The total employment from the model overview is 25714.40 and the direct employment from my contribution analysis is 2832.80 and total employment effect is 3441.10. Is it accurate to say that the ag sectors account for either 11.0% of jobs (using only direct employment effects) or 13.4% of jobs (using total effects)?
These same questions apply to labor income, value added and output.
Thanks!
Liz

Hi Elizabeth. First, we suggests that you make sure that the sum of direct employment for all 19 Agricultural sectors in the Study Area Data equals the sum of the total employment for these sectors in your Contribution Analysis results. If they match, then the correct computation would be to say that the Ag sectors account for 13.4% of jobs. We assume that this figure is the product of total employment effects from your contribution analysis results divided by the total employment from the Model overview screen (Study Area Data is better to perform these and other computations). . And yes, this would apply to labor income, value added and output as well. In fact to make the computations a little easier, you might consider using the data in the “Study Area Data” section of the model. The reason being is that you will have to develop estimates of Labor Income (Employee Compensation + Proprietor Income) and Value Added (Employee Compensation + Proprietor Income +Other Property Type Income +Tax on Production and Imports) to derive Ag. LI and VA as percentages of total LI and VA in the study region. Please let us know if we can be of further help. 
As suggested, I compared the employment provided in the Industry Detail with the total employment calculated from the contribution analysis and they were not the same.
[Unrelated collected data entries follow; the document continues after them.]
Calculations on a Zn atom (with a share of the trapped electrons; neighbours O at 1.97, 2.04 and 2.12 Å; nearest metal Ga at 2.42 Å; 1.68 Å from the defect) at an O vacancy (charge 0; the missing O was bonded to 1 In, 1 Ga and 1 Zn; nearest metals Zn at 1.7 Å, Ga at 1.7 Å, In at 2.5 Å, Ga at 2.6 Å and In at 2.9 Å) in a-InGaZnO4 with r2SCAN (remark: a learned potential made the glass; includes a lasting rearrangement of the glass) yield an increase in s-electron count within the atomic sphere relative to the same atom without the defect of 0.08.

DFT results

Compound & Symmetry & Case & Method & Remark & Result & measured \\
\hline
Ca₄GeTe₂ & I-42d & - & r2SCAN+rVV10 & - & shear modulus 25 GPa; Young's modulus 62 GPa & - \\
Sr23O22(O2)2 & P4/mmm & - & r²SCAN & the magnetic order is undecided & largest atomic moment 0.27 μB; magnetisation 0.03 T; size of the spin polarisation at Fermi level 100 %; lead of parallel spins over the best other order 0.0 meV per magnetic atom & - \\
Sr₂Ru₂O₉ & P-1 & - & r²SCAN & - & density 4.34 g/cm³; energy above competing phases 51 meV/atom; cohesive energy 4.83 eV/atom; states at Fermi level 0.22 per eV per atom & - \\
Fe₂RuIr & Fm-3m & - & r²SCAN & - & volume 13.2 Å³ per atom & - \\
Sr₁₂Ca₄BiAs₃Te₁₀ & R3m & - & r2SCAN+rVV10 & - & formation energy -1.79 eV per atom & - \\
brannerite-type MgV₂O₆ & - & - & r2SCAN+U+rVV10 & - & volume 10.9 Å³ per atom & volume 11.28 Å³/atom (diffraction) \\
CoZn₃ & P6₃/mmc & (11-20) facet & r2SCAN+rVV10 & - & work function 4.44 eV & - \\
TlBi15O8F32 & P1 & - & HSE & - & theoretical band gap 4.23 eV & - \\
Mn₅RuN₂ & Cmmm & - & r²SCAN & - & density 7.04 g/cm³; energy above competing phases 32 meV/atom; cohesive energy 4.39 eV/atom; states at Fermi level 0.26 per eV per atom & - \\
K₂MoTeF₁₂ & P1 & - & HSE & - & theoretical band gap 3.02 eV & - \\
Ta4SiB4 & Immm & - & r²SCAN & - & formation energy -0.62 eV per atom & - \\
LiLa₂AsO₆ & R-3 & - & HSE & - & magnetic moment 0.00 μB per atom & - \\
Sr₂BiVO₆ & Cmc2₁ & - & derived from HSE06, and from the study of self-trapping (r2SCAN, with the carrier's self-interaction removed), with any spin-orbit correction & - & theoretical band gap, with any spin-orbit shift, less the depth of the self-trapped electron's level 1.97 eV & - \\
TeSe & P1 & - & r2SCAN+rVV10 & - & volume 30.2 Å³ per atom & - \\
Zn₃(AsO₄)₂ & P2₁/c & - & r²SCAN & - & shear modulus 27 GPa; Young's modulus 73 GPa & - \\
Ca12Sb3(BO3)4As & P63/mmc & - & r²SCAN & - & bulk modulus 67 GPa & - \\
NbReSi & P-62m & - & r²SCAN & - & bulk modulus 262 GPa & - \\
Ga₂GeSe & I-42d & - & r²SCAN & - & volume 23.8 Å³ per atom & - \\
Ce₂ZrN₃ & P-3m1 & - & r²SCAN & the magnetic order is undecided & largest atomic moment 0.39 μB; magnetisation 0.00 T; size of the spin polarisation at Fermi level 0.00 %; lead of parallel spins over the best other order -3 meV per magnetic atom & - \\
SrGe₂ & P-3m1 & - & r2SCAN+rVV10 & - & magnetic moment 0.00 μB per atom & - \\
Sr₃SiO & P6₃cm & - & HSE & - & theoretical band gap 1.47 eV & Sr3SiO (Pnma): optical gap 0.84 eV (from a Tauc plot for a direct gap, at room temperature, by diffuse reflectance, on a pressed powder) \\
AlGe₈ & C2/m & compare: elements & BEEF-vdW & - & formation energy in BEEF-vdW 0.033 eV per atom; spread of the formation energy over BEEF-vdW's ensemble 0.032 eV per atom & - \\
HfFeAl & Cmcm & - & r²SCAN & - & spin polarisation of the current, negative for the minority spin 9 %; lowest plasma frequency of any direction 2.64 eV; highest plasma frequency of any direction 3.23 eV; resistivity times mean free path 18.2 10⁻¹⁶ Ω m²; resistivity times mean free path, along the best axis 15.3 10⁻¹⁶ Ω m²; resistivity times mean free path, along the worst axis 22.7 10⁻¹⁶ Ω m² & - \\
CaTiN₂ & I-42d & - & r²SCAN & - & magnetic moment 0.00 μB per atom & - \\
Ti₂RuAg₂ & I4/mmm & - & r²SCAN & - & volume 16.2 Å³ per atom & - \\
MnInGaS₄ & P3m1 & - & r2SCAN+U+rVV10 & - & shear modulus 21 GPa; Young's modulus 57 GPa & - \\
Mn₂AlSiAs₄ & I-4 & - & r²SCAN & - & magnetic moment 1.12 μB per atom & - \\
Y₂AlO₄I & Pbcm & - & r2SCAN+rVV10 & - & formation energy -3.32 eV per atom & - \\
Cu₃HfTa₃O₁₂ & R-3 & - & r²SCAN & - & theoretical band gap 0.00 eV & - \\
Co₈Ga₇Ge₅ & P3m1 & - & r²SCAN & - & bulk modulus 163 GPa & - \\
Bi₂W₃O₁₂ & Pca2₁ & - & r²SCAN & - & formation energy -2.07 eV per atom & - \\
orthorhombic SiP₂ & Pnma & - & r²SCAN & - & shear modulus 19 GPa; Young's modulus 45 GPa & - \\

DFT results

| formula | symmetry | method | elastic constant (C44) [GPa] | elastic constant (C55) [GPa] | elastic constant (C66) [GPa] |
|---|---|---|---|---|---|
| Mn$_{6}$CoRu | Cmmm | r2SCAN | 74.5 | 126 | 123 |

At the r²SCAN+rVV10 level, the reaction RuO4 → RuO3* + O* (opening one of the surface's Si-O bonds) on dried amorphous SiO2, with strained, exposed Si and 1.4 free OH per nm² (1.45 nm² cell) (remark: an unconfirmed saddle; one patch of a glass that a learned potential made; the slab has a lower form) shows a Bader charge of the reacting Si atom at the transition state of 3.33 e and a Bader charge of the reacting Ru atom at the transition state of 2.37 e.
According to r²SCAN+rVV10, the etch step (*N)2(*NH)Si(OH) + H2O(g) → (*N)2Si(OH)2···*NH2 (H2O adding across the Si-N back bond (to *NH)) on β-Si₃N₄(0001) with surface group densities of 6.0 nm⁻² for NH₂ and 6.0 nm⁻² for NH (computational cell spanning 1.50 nm² in the surface plane) (remark: charges from the smooth valence density) has a Bader charge of the reacting Si atom at the transition state of 3.10 e, a Bader charge of the reacting N atom at the transition state of -1.90 e, a Bader charge of the reacting O atom at the transition state of -1.40 e and a Bader charge of the reacting H atom at the transition state of 0.56 e.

According to the Study Area, total employment for the 19 ag sectors (I'm assuming this is direct only) is 2884.60. My contribution analysis found a direct employment figure of 2884.5 and a total employment figure of 3502.70. Should the direct effect of the contribution analysis match the employment of the study area for the 19 sectors? 
I also have an additional question. I'm running another contribution analysis to determine the contribution of the housing market (sales and new construction) on a multicounty region. Specifically, I'm looking at sectors 37construction of new residential permanent site, and 360real estate establishments. I was wondering if I should run a single industry contribution analysis on these separately, or if it would makes sense to combine them into a multisector analysis. I'm not sure of the best tools I should be using to make these type of decisions. Thanks, Liz 
Hi Elizabeth. Since you are only dealing with two industries, it would be very easy to run a contribution analysis on each sector. You would use the same procedure for running a single industry contribution analysis but use the methodology for each sector. You would create an Activity for each Event/sector and then a scenario for each Event. Don't forget to set your "Event Year" before entering your event value for each sector. When finished run your model and view your results for each scenario. Please let us know if we can be of further help to you.